The church’s recycle bin is full. My desk drawers are empty. My two filing cabinets have yet to be shared with the recycle bin. Almost 24 years of ministry gone from the desk drawers; nearly 44 years of ministry yet to be sorted through and mostly recycled.
The files were, for the most part, not sermons. I saved very few of those. Sermons have little literary value. It is the spoken Word that makes them sermons, not writings. Sermons repeated years later do not work; the community has changed and the times have changed. A living Word needs to be preached.
No, most of the files have to do with records of events and people. Much teaching material, some useful, some no longer applicable have found their abode in these files over the years. Some things were filed because they may come in handy at a future date; they didn’t. Some were discussion notes or lectures for forum discussions, classes, and campus presentations.
A lot can accumulate over the years. I carried out the desk files to the recycle bin. For the filing cabinets I will wheel the container to just outside the offices. As I sort and dump, I can’t help but wonder how much ever got through to anyone or how much impact, for example, did my various presentations on Luther and Anti-Semitism have or a discussion led based on the life and person of Luther’s wife, Katie von Bora.
An entire drawer is filled with files from when I was a Stephen Ministry leader training Stephen Ministers for lay caring ministry in a congregation as an extension of the church’s pastoral care. It is filled with information that is still useful on dealing with those struggling with depression, grief, illness, and divorce among other issues. What to do with those? In the right hands, they could be most useful, in untrained hands, downright dangerous.
The musical Lion King has a song titled, “The Circle of Life”. One might understand it as almost a recycling; a putting the old onto something new and continuing onward. As I enter the final phase of ordained ministry, I can’t help but wonder if any has been, is, or will be recycled in some form. Has it, is it, and will it touch someone who then makes it theirs and passes it on in a new form?

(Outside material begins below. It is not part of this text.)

First-principles data

Calculations on Pd$_{14}$FeNb in P4/mmm, tetragonal with r²SCAN yield a mean Bader charge on niobium atoms of 1.58 e, a mean Bader charge on iron atoms of 0.88 e and a mean Bader charge on palladium atoms of -0.18 e. Calculations on ZnMg$_{11}$Y in C2/m, monoclinic with r²SCAN yield a mean Bader charge on yttrium atoms of 1.34 e, a mean Bader charge on magnesium atoms of 0.75 e and a mean Bader charge on zinc atoms of -4.99 e. With r2SCAN+rVV10, we obtain for Au$_{4}$Mg$_{2}$Sr$_{2}$Ba$_{3}$ in P$\bar{3}$m1, trigonal a mean Bader charge on barium atoms of 1.20 e, a mean Bader charge on strontium atoms of 1.05 e, a mean Bader charge on magnesium atoms of 1.09 e and a mean Bader charge on gold atoms of -1.97 e. Calculations on RbSrZnCl5 in C2/c with r2SCAN+rVV10 yield a mean Bader charge on rubidium atoms of 0.88 e, a mean Bader charge on strontium atoms of 1.63 e, a mean Bader charge on zinc atoms of 1.19 e and a mean Bader charge on chlorine atoms of -0.74 e. Calculations on CuPdSb$_{2}$ in P$\bar{3}$m1, trigonal with r²SCAN yield a mean Bader charge on palladium atoms of -0.50 e, a mean Bader charge on copper atoms of 0.06 e and a mean Bader charge on antimony atoms of 0.22 e. Calculations on K2LiNpS4 in P2/m with r²SCAN yield a mean Bader charge on potassium atoms of 0.81 e, a mean Bader charge on lithium atoms of 0.91 e, a mean Bader charge on neptunium atoms of 2.05 e and a mean Bader charge on sulfur atoms of -1.14 e. With r2SCAN+rVV10, we obtain for C$_{6}$H$_{16}$GaNO in P2$_{1}$, monoclinic a mean Bader charge on nitrogen atoms of -1.19 e, a mean Bader charge on hydrogen atoms of 0.04 e, a mean Bader charge on gallium atoms of 1.51 e, a mean Bader charge on carbon atoms of 0.04 e and a mean Bader charge on oxygen atoms of -1.23 e. Calculations on PuTe in Pm$\bar{3}$m, cubic with r2SCAN+rVV10 yield a mean Bader charge on plutonium atoms of 1.13 e and a mean Bader charge on tellurium atoms of -1.13 e. Calculations on RuPd4Zn5 in Pmmm with r²SCAN yield a mean Bader charge on ruthenium atoms of -0.34 e, a mean Bader charge on palladium atoms of -0.47 e and a mean Bader charge on zinc atoms of 0.44 e. Calculations on UInBa$_{2}$O$_{6}$ in I4/m, tetragonal with r2SCAN+U yield a mean Bader charge on barium atoms of 1.59 e, a mean Bader charge on indium atoms of 1.96 e, a mean Bader charge on uranium atoms of 2.75 e and a mean Bader charge on oxygen atoms of -1.32 e. With r²SCAN, we obtain for Ta$_{3}$GdO$_{9}$ in Pnma, orthorhombic a mean Bader charge on gadolinium atoms of 2.25 e, a mean Bader charge on tantalum atoms of 3.05 e and a mean Bader charge on oxygen atoms of -1.27 e. Calculations on Ru$_{3}$FeV in P$\bar{1}$, triclinic with r²SCAN yield a mean Bader charge on vanadium atoms of 1.09 e, a mean Bader charge on iron atoms of 0.25 e and a mean Bader charge on ruthenium atoms of -0.45 e. With r²SCAN, we obtain for Ba$_{5}$Si$_{4}$ in C2/m, monoclinic a mean Bader charge on barium atoms of 1.09 e and a mean Bader charge on silicon atoms of -1.36 e. Calculations on MnEr$_{2}$C$_{4}$ in P$\bar{1}$, triclinic with r²SCAN yield a mean Bader charge on erbium atoms of 1.82 e, a mean Bader charge on manganese atoms of 0.86 e and a mean Bader charge on carbon atoms of -1.12 e. With r²SCAN, we obtain for Au$_{2}$Pd$_{8}$Se in Imm2, orthorhombic a mean Bader charge on palladium atoms of 0.04 e, a mean Bader charge on gold atoms of -0.20 e and a mean Bader charge on selenium atoms of 0.08 e. Calculations on SbTe$_{2}$ in Cmce, orthorhombic with r2SCAN+rVV10 yield a mean Bader charge on antimony atoms of 0.54 e and a mean Bader charge on tellurium atoms of -0.27 e. With r²SCAN, we obtain for AlZnPd$_{6}$ in Cmmm, orthorhombic a mean Bader charge on palladium atoms of -0.41 e, a mean Bader charge on zinc atoms of 0.55 e and a mean Bader charge on aluminum atoms of 1.92 e. Calculations on Zn$_{5}$Ti in Cmmm, orthorhombic with r²SCAN yield a mean Bader charge on titanium atoms of 1.21 e and a mean Bader charge on zinc atoms of -0.24 e. With r²SCAN, we obtain for Sc2MgNi2 in P4/mbm a mean Bader charge on scandium atoms of 1.45 e, a mean Bader charge on magnesium atoms of 1.26 e and a mean Bader charge on nickel atoms of -2.08 e. With r²SCAN, we obtain for Ir$_{3}$Hf$_{2}$Si in R$\bar{3}$m, rhombohedral a mean Bader charge on hafnium atoms of 1.75 e, a mean Bader charge on iridium atoms of -1.44 e and a mean Bader charge on silicon atoms of 0.83 e. With r²SCAN, we obtain for SnTlCaNa in F$\bar{4}$3m, cubic a mean Bader charge on sodium atoms of 0.79 e, a mean Bader charge on calcium atoms of 1.33 e, a mean Bader charge on thallium atoms of -0.59 e and a mean Bader charge on tin atoms of -1.53 e. Calculations on In$_{4}$ZnPt in P4/mmm, tetragonal with r²SCAN yield a mean Bader charge on platinum atoms of -1.31 e, a mean Bader charge on zinc atoms of -0.35 e and a mean Bader charge on indium atoms of 0.41 e. Calculations on Cu$_{2}$Pt$_{3}$Y in P6/mmm, hexagonal with r²SCAN yield a mean Bader charge on yttrium atoms of 1.94 e, a mean Bader charge on platinum atoms of -0.73 e and a mean Bader charge on copper atoms of 0.13 e. With r2SCAN+U+rVV10, we obtain for Co$_{2}$RbSbCl$_{8}$ in R$\bar{3}$, rhombohedral a mean Bader charge on rubidium atoms of 0.90 e, a mean Bader charge on cobalt atoms of 1.22 e, a mean Bader charge on antimony atoms of 1.72 e and a mean Bader charge on chlorine atoms of -0.63 e. Calculations on C12H14O5S in P-1 with r2SCAN+rVV10 yield a mean Bader charge on carbon atoms of 0.17 e, a mean Bader charge on hydrogen atoms of 0.08 e, a mean Bader charge on oxygen atoms of -1.28 e and a mean Bader charge on sulfur atoms of 3.25 e. With r²SCAN, we obtain for In$_{2}$IrRh in P4/mmm, tetragonal a mean Bader charge on rhodium atoms of -0.64 e, a mean Bader charge on iridium atoms of -0.98 e and a mean Bader charge on indium atoms of 0.81 e. Calculations on CrEuH$_{5}$ in Pnma, orthorhombic with r²SCAN yield a mean Bader charge on europium atoms of 1.56 e, a mean Bader charge on chromium atoms of 1.18 e and a mean Bader charge on hydrogen atoms of -0.55 e. With r²SCAN, we obtain for Pt$_{2}$LaSrAs$_{2}$ in P$\bar{3}$m1, trigonal a mean Bader charge on strontium atoms of 1.46 e, a mean Bader charge on lanthanum atoms of 1.73 e, a mean Bader charge on platinum atoms of -0.98 e and a mean Bader charge on arsenic atoms of -0.61 e. Calculations on NaK$_{4}$F$_{6}$ in R$\bar{3}$c, rhombohedral with r²SCAN yield a mean Bader charge on potassium atoms of 0.88 e, a mean Bader charge on sodium atoms of 0.89 e and a mean Bader charge on fluorine atoms of -0.74 e. Calculations on CsLiSO$_{3}$·2H$_{2}$O in Cm, monoclinic with r²SCAN yield a mean Bader charge on cesium atoms of 0.90 e, a mean Bader charge on lithium atoms of 0.90 e, a mean Bader charge on hydrogen atoms of 0.63 e, a mean Bader charge on sulfur atoms of 2.59 e and a mean Bader charge on oxygen atoms of -1.38 e. Calculations on Ga$_{4}$AuPt$_{3}$Ca$_{2}$ in P$\bar{4}$m2, tetragonal with r²SCAN yield a mean Bader charge on calcium atoms of 1.47 e, a mean Bader charge on platinum atoms of -1.36 e, a mean Bader charge on gold atoms of -0.82 e and a mean Bader charge on gallium atoms of 0.49 e. Calculations on B2 HgLa with r²SCAN yield a mean Bader charge on lanthanum atoms of 1.30 e and a mean Bader charge on mercury atoms of -1.30 e.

Okay, you may already be thinking this: God will see to it. That answer is the easy way out Sunday School answer that really, at least on the surface, is a bit vague. God will what? With whom? How?
It has not been emotional for me to sort through all this. But I haven’t gotten to all the funeral sermons and files yet. So far it has mostly been something leaving me in thought to wonder.
Something, however, has crossed my mind in all this. Maybe you are in some ways a bit of recycled material from me, other pastors, and other influences large and small in your life. Now it is up to you as this new product to not let any of this go to waste; pass it on. Recycle some of yourself. Such recycling is not reserved for pastors. Parents are most likely the main purveyor of recycled material which in turn gets recycled again for generations. Likewise, teachers.
As one with great frustration in learning algebra, somehow, I still remember the FOIL system. (factoring: First Outer, Inner Last). Something, despite all probability to the contrary, got through. I look forward to sharing this prowess with my grandchildren to impress them with my “knowledge” of Algebra!
The oceans may be full of material that should have been recycled. The church and humanity itself seem to be the place that God recycles. We just have to trust that it is so and keep plugging away.